▶ Required action:
Repeat the lines from the line with "PbCd<sub>4</sub>Se<sub>5</sub> (Imm2, orthorhombic)" to the line with "6.742 W m⁻¹ K⁻¹." in the listing below, keeping both end lines and adding nothing.
+-------+
Within hybrid DFT (HSE06), BeCd<sub>2</sub>Zn<sub>3</sub>Te<sub>6</sub> (P3m1, trigonal) is found to have a lowest Γ-point phonon frequency excluding acoustic modes (imaginary reported as negative) of 23.24 cm-1.
ordered Ga<sub>0.8</sub>Al<sub>0.2</sub>As (R3m, rhombohedral) was studied in hybrid DFT (HSE06), where its computed band-gap energy equals 1.55 eV. Measurements on Ga0.8Al0.2As (alloy, F-43m) find a band gap of 1.7 eV (film, host layers of quantum well solar cell).
Within hybrid DFT (HSE06), SrZnInGa<sub>2</sub> (Imm2, orthorhombic) is found to have a lowest Γ-point phonon frequency excluding acoustic modes (imaginary reported as negative) of 71.01 cm-1.
Within DFT (LDA), ZrGa<sub>2</sub> (P6/mmm, hexagonal) (+1.5% shear, axes [0001] and [11-20]) is found to have a density of electronic states g(E) within roughly 0.2 eV on either side of the Fermi level of 0.178 states/eV per atom, a strain-induced change in total energy of 1.133 meV per atom and a shear stress τ of 1.440 GPa.
Within optB88-vdW, half-Heusler NbIrGe (F-43m, cubic) is found to have a volume per atom of 18.3 Å³/atom. In the lab, NbIrGe (Pnma) shows a volume of 15.52 Å³/atom (diffraction).
Ba2TlTaO6 (Fm-3m) (on the lattice of Ra2TlTaO6) was studied in r²SCAN-L, where its computed lowest direct bandgap equals 2.323 eV.
Ta<sub>4</sub>ZrNbW<sub>2</sub>Co<sub>4</sub> (Amm2, orthorhombic) (biaxially strained by +0.75% in the (001) plane) was studied in DFT (r2SCAN), where its density of electronic states g(E) within roughly 0.4 eV on either side of the Fermi level equals 0.879 states/eV per atom, its strain-induced change in total energy equals 1.621 meV per atom and its avg. in-plane stress (+ = tension) equals 2.086 GPa.
Within hybrid DFT (HSE06), HgMgZnS3 (Cm) is found to have a mean bond length at the Zn site for 4-fold coordination of 2.385 Å and a mean bond length at the Mg site for 4-fold coordination of 2.462 Å.
Cu<sub>2</sub>ZnSnS<sub>3</sub>Se (P1, triclinic) (uniaxial [010] strain of +2%) was studied in GW (G0W0@HSE06), where its computed lowest direct bandgap equals 0.988 eV.
NiCu<sub>2</sub> (I4/mmm, tetragonal) (uniaxial [110] strain of -1.6%) was studied in hybrid DFT (HSE06), where its density of electronic states g(E) within roughly 0.2 eV on either side of the Fermi level equals 0.360 states/eV per atom, its mean Fermi speed equals 8.359 10⁵ m/s, its strain-induced change in total energy equals 0.704 meV per atom and its uniaxial tensile stress (negative in compression) equals -1.224 GPa.
KYS<sub>2</sub> (P-3m1, trigonal) (constrained to the KBiS<sub>2</sub> lattice) was studied in DFT (r2SCAN) (remark: without LO-TO splitting), where its highest-frequency Γ mode without LO–TO splitting equals 261 cm-1.
Within DFT (PBEsol), In4Al4NAs7 (R3m) is found to have a lowest Γ-point phonon frequency excluding acoustic modes (imaginary reported as negative) of 25.51 cm-1.
Within SevenNet-l3i5 (machine-learned potential), VSiW (I4mm, tetragonal) is found to have a Voigt–Reuss–Hill shear modulus of 58.82 GPa, a Hill-averaged Young's modulus of 162.6 GPa, an elastic stiffness c11 of 281.0 GPa, an elastic stiffness c12 of 204.1 GPa, an elastic stiffness c13 of 196.9 GPa and an elastic stiffness c33 of 309.0 GPa.
Within HSE12s+SOC, MgSi (Cmcm, orthorhombic) is found to have a volume per atom of 18.6 Å³/atom.
Mg2SSe (P-4m2) was studied in DFT (r2SCAN) (remark: without LO-TO splitting), where its highest-frequency Γ mode without LO–TO splitting equals 333 cm-1.
Within DFT (r2SCAN), SrMgSF2 (P4mm) is found to have an electron band mass of 0.43 m_0.
ordered Hg<sub>0.8</sub>Zn<sub>0.2</sub>S (I-4m2, tetragonal) (uniaxial [100] strain of -0.5%) was studied in vdW-DF-cx, where its strain-induced change in total energy equals 0.078 meV per atom and its uniaxial tensile stress (negative in compression) equals -0.205 GPa.
ordered Na<sub>0.5</sub>Li<sub>0.5</sub>GaS<sub>2</sub> (I-4, tetragonal) was studied in DFT (PBEsol), where its electron band mass equals 0.31 m_0.
LaTaNbIr<sub>2</sub> (F222, orthorhombic) was studied in DFT (PBEsol), where its computed band-gap energy equals 0.00 eV.
Within r²SCAN+D3(BJ)-ATM, ordered In<sub>0.25</sub>Al<sub>0.75</sub>P<sub>0.5</sub>Sb<sub>0.5</sub> (P3m1, trigonal) is found to have a ΔH<sub>f</sub> of -0.33 eV atom⁻¹.
Within DFT (r2SCAN), NbW (Fd-3m, cubic) is found to have an electrical resistivity at 300 K of 6.0 micro-ohm cm.
PbCd<sub>4</sub>Se<sub>5</sub> (Imm2, orthorhombic) was studied in DFT (LDA), where its electron band mass equals 0.59 m_0.
Within HSE03, CaNi<sub>2</sub>LiZn<sub>2</sub> (P-3m1, trigonal) is found to have a volume per atom of 16.8 Å³/atom.
ordered Al<sub>0.25</sub>Sc<sub>0.25</sub>In<sub>0.5</sub>N (R-3m, rhombohedral) was studied in PET-OMat-S+D3(BJ) (machine-learned potential), where its lowest Γ-point phonon frequency excluding acoustic modes (imaginary reported as negative) equals 94.18 cm-1, its lattice thermal conductivity at 300 K, averaged over x, y and z equals 6.738 W m⁻¹ K⁻¹, its phonon thermal conductivity κ<sub>ph</sub> in the plane normal to c at 300 K equals 7.426 W m⁻¹ K⁻¹, its c-axis component of the lattice thermal conductivity tensor at 300 K equals 5.360 W m⁻¹ K⁻¹ and its lattice thermal conductivity (κ<sub>xx</sub> + κ<sub>yy</sub> + κ<sub>zz</sub>)/3 at 300 K with one isotope per element equals 6.742 W m⁻¹ K⁻¹.
Within DFT (r2SCAN), ordered NaIn<sub>0.5</sub>Al<sub>0.5</sub>Se<sub>2</sub> (I-4, tetragonal) is found to have a ΔH<sub>f</sub> of -1.12 eV atom⁻¹.
Within PET-OMat-S (machine-learned potential), LaTeO3F (P-1) (-0.5% uniaxial strain along [100]) is found to have a strain-induced change in total energy of 0.170 meV per atom and a uniaxial tensile stress (negative in compression) of -0.490 GPa.
RaAl<sub>2</sub>H<sub>6</sub> (R3m, rhombohedral) was studied in PET-MAD-S 1.6 (machine-learned potential), where its volume per atom equals 19.0 Å³/atom.
In<sub>5</sub>AlAs<sub>3</sub>Sb<sub>3</sub> (P3m1, trigonal) was studied in DFT (r2SCAN), where its computed band-gap energy equals 0.00 eV.
Within DFT (r2SCAN), BaSiP<sub>2</sub>O<sub>8</sub> (C2/m, monoclinic) (under an applied pressure of 3 GPa) is found to have a volume per atom of 12.1 Å³/atom.
Within DFT (r2SCAN), PtRhAl<sub>2</sub> (I4/mmm, tetragonal) is found to have an in-plane ρ<sub>0</sub> × λ (⊥ c) of 18.01 10⁻¹⁶ Ω m² and a ρ<sub>0λ</sub> along c of 6.438 10⁻¹⁶ Ω m².
Within PET-OMat-S (machine-learned potential), LaLiSTe (R-3m) is found to have a volume per atom of 27.9 Å³/atom.
Within DFT (PBEsol), CuIn4AlSe8 (P-42m) is found to have a bulk elastic modulus of 33 GPa.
+-------+
▶ Response to this exercise:
PbCd<sub>4</sub>Se<sub>5</sub> (Imm2, orthorhombic) was studied in DFT (LDA), where its electron band mass equals 0.59 m_0.
Within HSE03, CaNi<sub>2</sub>LiZn<sub>2</sub> (P-3m1, trigonal) is found to have a volume per atom of 16.8 Å³/atom.
ordered Al<sub>0.25</sub>Sc<sub>0.25</sub>In<sub>0.5</sub>N (R-3m, rhombohedral) was studied in PET-OMat-S+D3(BJ) (machine-learned potential), where its lowest Γ-point phonon frequency excluding acoustic modes (imaginary reported as negative) equals 94.18 cm-1, its lattice thermal conductivity at 300 K, averaged over x, y and z equals 6.738 W m⁻¹ K⁻¹, its phonon thermal conductivity κ<sub>ph</sub> in the plane normal to c at 300 K equals 7.426 W m⁻¹ K⁻¹, its c-axis component of the lattice thermal conductivity tensor at 300 K equals 5.360 W m⁻¹ K⁻¹ and its lattice thermal conductivity (κ<sub>xx</sub> + κ<sub>yy</sub> + κ<sub>zz</sub>)/3 at 300 K with one isotope per element equals 6.742 W m⁻¹ K⁻¹.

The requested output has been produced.